To define a Dask-enabled task, use the DaskTask class. This class wraps your Python function, allowing it to run within a Dask cluster.

from flytekit import task
from flyteplugins.dask.task import DaskTask, Dask, Scheduler, WorkerGroup

@task(
    task_config=DaskTask(
        plugin_config=Dask(
            scheduler=Scheduler(image="my-custom-dask-image:latest", resources={"cpu": "1", "mem": "2Gi"}),
            workers=WorkerGroup(number_of_workers=3, resources={"cpu": "2", "mem": "4Gi"}),
        )
    )
)
def my_dask_task(x: int, y: int) -> int:
    import dask.array as da
    a = da.random.random((10000, 10000), chunks=(1000, 1000))
    b = a + a.T
    return b.sum().compute()

Dask Configuration

The Dask class is the primary configuration object for Dask tasks. It allows you to specify the resources and images for the Dask scheduler and worker pods.
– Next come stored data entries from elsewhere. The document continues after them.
Computed values

GeSiC2 (space group P3m1), +1% biaxial strain in the (0001) plane; LDA; strain energy Es 3.730 meV per atom; average of the two in-plane principal stresses (tension taken as positive) 5.307 GPa
HfSiC2 (space group P63mc), +3% uniaxial strain along [11-20], other dimensions held; CHGNet 0.3.0 (machine-learned potential); strain energy Es 8.766 meV per atom; uniaxial normal stress (compression negative) 7.012 GPa
InScN2 (space group Pna21), -2.4% uniaxial strain along [100]; PBEsol; strain energy Es 3.108 meV per atom; uniaxial normal stress (compression negative) -2.729 GPa
GeSi5N8 (space group Pm), -2.25% biaxial strain in the (100) plane; MACE-MPA-0 (machine-learned potential); strain energy Es 15.95 meV per atom; average of the two in-plane principal stresses (tension taken as positive) -10.73 GPa
greenockite (cadmium sulfide), uniaxial [11-20] strain of +1%; PBE+D3(BJ); strain energy Es 0.342 meV per atom; uniaxial normal stress (compression negative) 0.435 GPa
ordered Ta0.5Nb0.5P2 (space group Cm), uniaxial [100] strain of +1.2%; AM05; strain energy Es 2.350 meV per atom; uniaxial normal stress (compression negative) 4.124 GPa
ordered Ga0.4In0.2Al0.4N (space group R3m), biaxial ε∥ = -2%, (0001) plane; PBE; strain energy Es 14.07 meV per atom; average of the two in-plane principal stresses (tension taken as positive) -11.74 GPa
InSbTe3, two-dimensional crystal, uniaxial Δa/a0 = +2%, with a the shortest lattice vector; PET-MAD-S 1.6 (machine-learned potential); strain energy Es -0.519 meV per atom; uniaxial stress (tension positive) 0.099 N/m
Bi2Te3, sheet, +1% biaxial strain in its plane; PET-OMat-S+D3(BJ) (machine-learned potential); strain energy Es 1.225 meV per atom; mean in-plane 2D stress (positive = tensile) 0.591 N/m
magnesium oxide (space group R-3m), biaxial ε∥ = +1%, (0001) plane; rigid-ion Morse (force field); strain energy Es 2.112 meV per atom; average of the two in-plane principal stresses (tension taken as positive) 3.467 GPa
tungsten disulfide (space group P63/mmc), uniaxial [11-20] strain of -2.4%; MACE-MPA-0+D3(BJ) (machine-learned potential); strain energy Es 8.614 meV per atom; uniaxial normal stress (compression negative) -6.544 GPa
ordered Ge0.5Si2.5C (space group R3m), biaxial ε∥ = -1%, (0001) plane; PBEsol (remark: doubtful); strain energy Es 2.372 meV per atom
Hg2ZnS2Se (space group P3m1), uniaxial [1-100] strain of -1%; PET-OMat-S (machine-learned potential); strain energy Es 0.391 meV per atom; uniaxial normal stress (compression negative) -0.481 GPa
Al3PAsSb (space group P3m1), biaxial ε∥ = -3%, (0001) plane; LDA; strain energy Es 21.11 meV per atom; average of the two in-plane principal stresses (tension taken as positive) -4.778 GPa
In5AlPSb5 (space group Cm), uniaxial [100] strain of +1%; LDA; strain energy Es 0.455 meV per atom; uniaxial normal stress (compression negative) 0.482 GPa
ScLuO3 (space group P3m1), +2.4% biaxial strain in the (0001) plane; SevenNet-l3i5+D3(BJ) (machine-learned potential); strain energy Es 11.92 meV per atom; average of the two in-plane principal stresses (tension taken as positive) 6.592 GPa
BaSr2Sn3O9 (space group P4/mmm), +0.8% biaxial strain in the (001) plane; rigid-ion Morse (force field); strain energy Es 1.656 meV per atom; average of the two in-plane principal stresses (tension taken as positive) 2.390 GPa
SrPb3 (space group Pm-3m), biaxial ε∥ = -3%, (001) plane; SevenNet-0 (machine-learned potential); strain energy Es 6.858 meV per atom; average of the two in-plane principal stresses (tension taken as positive) -1.190 GPa
perovskite MgGeO3 (space group Pnma), -0.5% biaxial strain in the (001) plane; rigid-ion Morse (force field); strain energy Es 0.665 meV per atom; average of the two in-plane principal stresses (tension taken as positive) -2.291 GPa
Zr3Ga2 (space group P4/mbm), shear strain of +4.5% between the [100] and [001] directions; PET-OMat-S (machine-learned potential); strain energy Es 10.97 meV per atom; shear component of the stress tensor 3.847 GPa
ordered MoS1.25Se0.25Te0.5 (space group Cm), +1.5% biaxial (100) strain at constant perpendicular cell length; rev-vdW-DF2; strain energy Es 5.880 meV per atom; average of the two in-plane principal stresses (tension taken as positive) 3.139 GPa
CoNi3Al4 (space group P4/mmm), +1.5% biaxial strain in the (001) plane; EAM (force field); strain energy Es 0.636 meV per atom; average of the two in-plane principal stresses (tension taken as positive) 0.558 GPa
ordered Cd0.8Hg0.2S (space group I-4m2), shear strain of +4.5% between the [100] and [001] directions; PET-OMat-S (machine-learned potential); strain energy Es 4.286 meV per atom; shear component of the stress tensor 1.152 GPa
bismuth sulfide (space group R-3m), +1.5% biaxial (0001) strain at constant perpendicular cell length; optB88-vdW; strain energy Es 4.304 meV per atom; average of the two in-plane principal stresses (tension taken as positive) 1.652 GPa
Sr2PtO2S2 (space group Imm2), uniaxial [001] strain of -1%; PBE; strain energy Es 1.031 meV per atom; uniaxial normal stress (compression negative) -1.586 GPa
CoPtAl2 (space group P4/mmm), biaxial ε∥ = +2%, (001) plane; CHGNet 0.3.0 (machine-learned potential); strain energy Es 4.458 meV per atom; average of the two in-plane principal stresses (tension taken as positive) 2.685 GPa
ordered Na0.5Li0.5Cl (space group P4/mmm), -4.5% biaxial (001) strain at constant perpendicular cell length; PET-MAD-S 1.6 (machine-learned potential); strain energy Es 23.27 meV per atom; average of the two in-plane principal stresses (tension taken as positive) -4.827 GPa
1T-palladium ditelluride, biaxial ε∥ = -2%, (0001) plane; PBE (remark: doubtful); strain energy Es 7.427 meV per atom
Si6Ge5Sn (space group Cm), shear strain of +3% between the [010] and [100] directions; GFN1-xTB (tight binding); strain energy Es 1.850 meV per atom; shear component of the stress tensor 0.831 GPa
ordered In0.5GaAl0.5O3 (space group Cm), biaxial ε∥ = +1%, (001) plane; MACE-MPA-0 (machine-learned potential); strain energy Es 2.052 meV per atom; average of the two in-plane principal stresses (tension taken as positive) 2.821 GPa
Sr2CaO3 (space group P-3m1), +2.4% biaxial strain in the (0001) plane; SevenNet-0 (machine-learned potential); strain energy Es 10.18 meV per atom; average of the two in-plane principal stresses (tension taken as positive) 4.039 GPa
ordered InSb0.1P0.3As0.6 (space group P1), shear strain of +4.5% between the [001] and [100] directions; PBEsol; strain energy Es 5.605 meV per atom; shear component of the stress tensor 1.502 GPa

scheduler: Configures the Dask scheduler pod using the Scheduler class.
- image (Optional[str]): Specifies a custom Docker image for the scheduler. If None, the task's registered image is used. This image must have dask[distributed] installed and should maintain a consistent Python environment with the workers and job runner.
- resources (Optional[Resources]): Defines resource requests and limits for the scheduler pod (e.g., CPU, memory).
workers: Configures the default group of Dask worker pods using the WorkerGroup class.
- number_of_workers (Optional[int]): The desired number of worker pods. Defaults to 1.
- image (Optional[str]): Specifies a custom Docker image for the worker pods. If None, the task's registered image is used. Like the scheduler image, it must have dask[distributed] installed and a consistent Python environment.
- resources (Optional[Resources]): Defines resource requests and limits for each worker pod.

Execution Details

When a DaskTask executes, the system provisions a Dask cluster with a scheduler and a configurable number of workers based on the plugin_config. The task's Python code runs within this distributed environment.
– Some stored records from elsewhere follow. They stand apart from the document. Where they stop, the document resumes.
DFT results

GGA-PBE gives a (100)-oriented surface of lanthanum copper germanide LaCu$_2$Ge$_2$ in I4/mmm, no. 139 (4.2 Å thick film) (remark: doubtful) an electronic DOS in a window of about ±0.2 eV centered on the Fermi energy of 0.334 states/eV per atom.

GGA-PBE gives ordered W$_{0.25}$Mo$_{0.75}$ in R-3m, no. 166 an electronic DOS in a window of about ±0.2 eV centered on the Fermi energy of 0.571 states/eV per atom and an average band velocity magnitude at E$_F$ of 7.644 10⁵ m/s.

PBE+D3(BJ) predicts that the gold cadmium antimonide AuCdSb in F-43m, no. 216 has an electronic DOS in a window of about ±0.2 eV centered on the Fermi energy of 0.305 states/eV per atom and an average band velocity magnitude at E$_F$ of 8.898 10⁵ m/s.

WC gives L12 AuCu$_3$ (111) in Pm-3m, no. 221 (8.6 Å thick film) (remark: doubtful: the k-mesh, or the interpolation on it, may be too coarse) an electronic DOS in a window of about ±0.2 eV centered on the Fermi energy of 0.182 states/eV per atom.

LDA gives a (010)-oriented surface of platinum nickel silicide PtNiSi$_2$ in Pmc2$_1$, no. 26 (11.7 Å thick film) an electronic DOS in a window of about ±0.2 eV centered on the Fermi energy of 0.479 states/eV per atom.

GGA-PBEsol predicts that a (010)-oriented surface of titanium vanadium silicide TiVSi$_4$ in Amm2, no. 38 (3.5 Å thick film) has an electronic DOS in a window of about ±0.2 eV centered on the Fermi energy of 1.221 states/eV per atom.

GGA-PBE gives a (100)-oriented surface of titanium vanadium silicide TiVSi$_2$ in Immm, no. 71 (6.8 Å thick film) an electronic DOS in a window of about ±0.2 eV centered on the Fermi energy of 0.802 states/eV per atom.

GGA-PBEsol gives B2 MgAu (110) in Pm-3m, no. 221 (18.4 Å thick film) an electronic DOS in a window of about ±0.2 eV centered on the Fermi energy of 0.317 states/eV per atom.

revPBE gives the (11-20) surface of HfWN2 in P-6m2 (4.4 Å film) an electronic DOS in a window of about ±0.2 eV centered on the Fermi energy of 0.785 states/eV per atom.

GGA-PBE gives B27 titanium monosilicide (100) (16.3 Å thick film) an electronic DOS in a window of about ±0.2 eV centered on the Fermi energy of 0.523 states/eV per atom.

rSCAN predicts that a (100) film of WP (about 8 Å thick) has an electronic DOS in a window of about ±0.2 eV centered on the Fermi energy of 0.499 states/eV per atom.

GGA-PBEsol predicts that Ti$_2$OS$_2$ in P-6m2, no. 187 has an electronic DOS in a window of about ±0.2 eV centered on the Fermi energy of 0.935 states/eV per atom.

GGA-PBE predicts that hcp lutetium (11-20) (7.0 Å thick film) has an electronic DOS in a window of about ±0.2 eV centered on the Fermi energy of 1.801 states/eV per atom.

GGA-PBE gives the (111) surface of fluorite-type CoSi2 in Fm-3m (9.2 Å film) an electronic DOS in a window of about ±0.2 eV centered on the Fermi energy of 0.704 states/eV per atom.

GGA-PBE predicts that rock-salt silicon carbide (001) (8.1 Å thick film) has an electronic DOS in a window of about ±0.2 eV centered on the Fermi energy of 0.299 states/eV per atom.

PBE+D3(BJ) predicts that a 2D sheet of Janus PtSSe (thickness of 5 layers) (remark: doubtful) has an electronic DOS in a window of about ±0.2 eV centered on the Fermi energy of 0.162 states/eV per atom.

GGA-PBEsol predicts that a (100)-oriented surface of lanthanum cobalt boride LaCo$_2$B$_2$ in I4/mmm, no. 139 (7.1 Å thick film) has an electronic DOS in a window of about ±0.2 eV centered on the Fermi energy of 0.736 states/eV per atom.

GGA-PBE predicts that WSiC$_2$ (11-20) in P3m1, no. 156 (7.7 Å thick film) has an electronic DOS in a window of about ±0.2 eV centered on the Fermi energy of 0.351 states/eV per atom.

LDA gives ordered Zr$_{0.5}$Ti$_{0.5}$Si (010) in Pmc2$_1$, no. 26 (10.3 Å thick film) an electronic DOS in a window of about ±0.2 eV centered on the Fermi energy of 0.719 states/eV per atom.

GGA-PBE gives intermetallic Mg$_5$In (10-10) in P-62m, no. 189 (14.4 Å thick film) (remark: doubtful) an electronic DOS in a window of about ±0.2 eV centered on the Fermi energy of 0.502 states/eV per atom.

GGA-PBEsol gives the (001) surface of CoNiGeSi in P21 (9.0 Å film) an electronic DOS in a window of about ±0.2 eV centered on the Fermi energy of 0.651 states/eV per atom.

GGA-PBE predicts that the hafnium cobalt nickel silicide HfCoNiSi$_2$ in I-4m2, no. 119 has an electronic DOS in a window of about ±0.2 eV centered on the Fermi energy of 0.637 states/eV per atom, a spin polarization P close to the Fermi level of 3.80 % and a maximum local spin moment of 0.471 Bohr magnetons.

PBE+rVV10L predicts that a (110)-oriented surface of manganese rhodium phosphide MnRhP$_4$ in P2/m, no. 10 (9.7 Å thick film) has an electronic DOS in a window of about ±0.2 eV centered on the Fermi energy of 0.469 states/eV per atom, a spin polarization P close to the Fermi level of -14.25 % and a maximum local spin moment of 0.688 Bohr magnetons.

r²SCAN predicts that intermetallic Co$_2$PdNi$_2$ (110) in I4mm, no. 107 (5.3 Å thick film) has an electronic DOS in a window of about ±0.2 eV centered on the Fermi energy of 0.927 states/eV per atom, a spin polarization P close to the Fermi level of -66.54 % and a maximum local spin moment of 2.177 Bohr magnetons.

The pre method of DaskTask ensures that if the task is running in a cluster and a code bundle is available, it registers the code bundle with the Dask client using UploadDirectory. This makes your task's dependencies and code accessible to all Dask workers.

Considerations

Image Consistency: Ensure that the custom images provided for the scheduler and workers have dask[distributed] installed and maintain the same Python environment as the task's main execution environment to avoid dependency conflicts.
Resource Allocation: Carefully configure CPU and memory resources for both scheduler and worker pods to optimize performance and prevent resource exhaustion.

Ray Integration

The Ray integration allows you to run distributed applications and machine learning workloads using the Ray framework. Ray provides a simple, universal API for building distributed applications.

Defining Ray Tasks

To define a Ray-enabled task, use the RayFunctionTask class. This class enables your Python function to execute within a Ray cluster.

from flytekit import task
from flyteplugins.ray.task import RayFunctionTask, RayJobConfig, HeadNodeConfig, WorkerNodeConfig

@task(
    task_config=RayFunctionTask(
        plugin_config=RayJobConfig(
            head_node_config=HeadNodeConfig(resources={"cpu": "1", "mem": "2Gi"}),
            worker_node_config=[
                WorkerNodeConfig(group_name="default-workers", replicas=2, resources={"cpu": "2", "mem": "4Gi"})
            ],
            enable_autoscaling=True,
            runtime_env={"pip": ["pandas", "numpy"]},
        )
    )
)
def my_ray_task(x: int) -> int:
    import ray
    @ray.remote
    def f(i):
        return i * i

    futures = [f.remote(i) for i in range(x)]
    return sum(ray.get(futures))

Ray Configuration

The RayJobConfig class is used to configure the Ray cluster for your task.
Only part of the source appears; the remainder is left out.